Croatia adopted the euro in 2023 and settles domestic payments through the NKS clearing system, so a correctly formed IBAN is required for every SEPA transfer. Because both the bank code and the account number embed their own MOD 11,10 self-check, this validator catches many typos the IBAN checksum alone would miss.

How it works

A Croatian IBAN follows a fixed structure from the SWIFT IBAN Registry:

  • HR — the country code for Croatia
  • kk — 2 IBAN check digits (ISO 7064 MOD-97-10)
  • bbbbbbb — 7-digit VBDI bank code (6 base digits + 1 check digit)
  • 10 digits — the account number (9 base digits + 1 check digit)

Total: 21 characters, all digits in the BBAN.

Validation runs three independent checks:

  1. IBAN MOD-97-10 — move HR plus the check digits to the end, expand letters to numbers, and confirm the result modulo 97 equals 1.
  2. Bank code MOD 11,10 — recompute the seventh digit of the bank code from its first six digits using the recursive ISO 7064 MOD 11,10 algorithm; it must match.
  3. Account MOD 11,10 — recompute the tenth digit of the account number from its first nine digits the same way; it must match.

Worked example

Take HR12 1001 0051 8630 0016 0:

  • Country code: HR
  • IBAN check digits: 12
  • Bank code: 1001005 (Hrvatska narodna banka)
  • Account number: 1863000160

For the bank code, running MOD 11,10 over 100100 produces the check digit 5, matching the seventh digit.
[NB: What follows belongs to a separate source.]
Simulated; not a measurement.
{"formula": "TlCl", "space_group": "Pm-3m", "property": "an insulator's band gap by Slater's half-occupation idea, a semilocal stand-in for GW", "method": {"name": "the DFT-1/2 method, starting from the crystal as relaxed in r²SCAN+rVV10", "program": "VASP 6.6.1; Quantum ESPRESSO 7.5 for the free atoms' tabulated potentials", "run_in": "PBEsol-1/2", "in_general": "Ferreira, Marques and Teles's method (2008) adds to PBEsol the change in an atom's potential on losing half an electron, cut off to give the widest gap. It is self-consistent, without spin–orbit coupling. Against Tran and Blaha's measured gaps (2017), ours average 0.3 eV too wide for 32 semiconductors (at worst 1.0), and too narrow for five wide-gap oxides (0.5), seven wide-gap halides (1.0), and copper(I) oxide and halides (0.9). Quantum ESPRESSO's atomic code gives that change in the potential, and VASP the levels. Our own scripts trim the change, add it to the PAW data, choose the shells and radii, and find the band edges.", "caveats": ["Its base functional and its rule for d shells were kept here partly because the alternatives overshot measured gaps further, and this crystal may have been among those compared."]}, "structure": {"cell": {"a": 3.794}, "sites": [["Tl", "1a", 0, 0, 0], ["Cl", "1b", 0.5, 0.5, 0.5]], "relaxed_in": "r²SCAN+rVV10", "starting_structure": "a measured one from the Crystallography Open Database"}, "values": {"band_gap_in_PBEsol-1/2_in_eV": 3.77, "excess_of_the_least_direct_gap_over_the_band_gap_in_PBEsol-1/2_in_eV": 0}, "notes_on_the_results": {"notes": ["Band gap in PBEsol-1/2, by VASP, on the structure that r²SCAN+rVV10 gave: 3.77 eV, direct, at X.", "In plain PBEsol, the valence top's projection on the atoms' orbitals is 61% Cl p and 39% Tl s. Half an electron was taken from each of Cl 3p and Tl 6s.", "The radii were scanned on a coarser k-mesh, where plain PBEsol gives a gap of 1.86 eV. With Cl 3p's potential cut off at 1.53, 1.79 and 2.10 Å, the gap is 3.58, 3.77 and 3.61 eV, against 2.21 without it, so 1.81 Å was taken, at the peak of a curve through those. With Tl 6s's potential cut off at 1.22, 1.43 and 1.67 Å, the gap is 3.66, 3.77 and 3.65 eV, against 3.24 without it, so 1.42 Å was taken, at the peak of a curve through those.", "With the correction, the projection is 54% Cl p and 46% Tl s at the valence top, and 79% Tl p and 19% Cl s at the conduction bottom. Spin–orbit coupling, which is left out, would lower a bottom of Tl p and narrow the gap.", "Band gap in r²SCAN+rVV10 itself, by our DFT code in the ground state: 2.36 eV, direct, at X."]}, "run_times": {"this_calculation": ["VASP, PBEsol-1/2 ground state and band-edge search, with the coarser runs that choose the correction (2 atoms, 256 k-points): 80 s on 16 vCPUs (AMD EPYC)."]}}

The account 186300016 produces the check digit 0, matching the tenth digit. The rearranged string reduces to a MOD-97 remainder of 1. All three checks pass, so the IBAN is valid.

Because both blocks carry their own MOD 11,10 self-check, a single mistyped digit usually breaks at least one of the three tests. Every character is processed locally — nothing is uploaded, logged, or transmitted.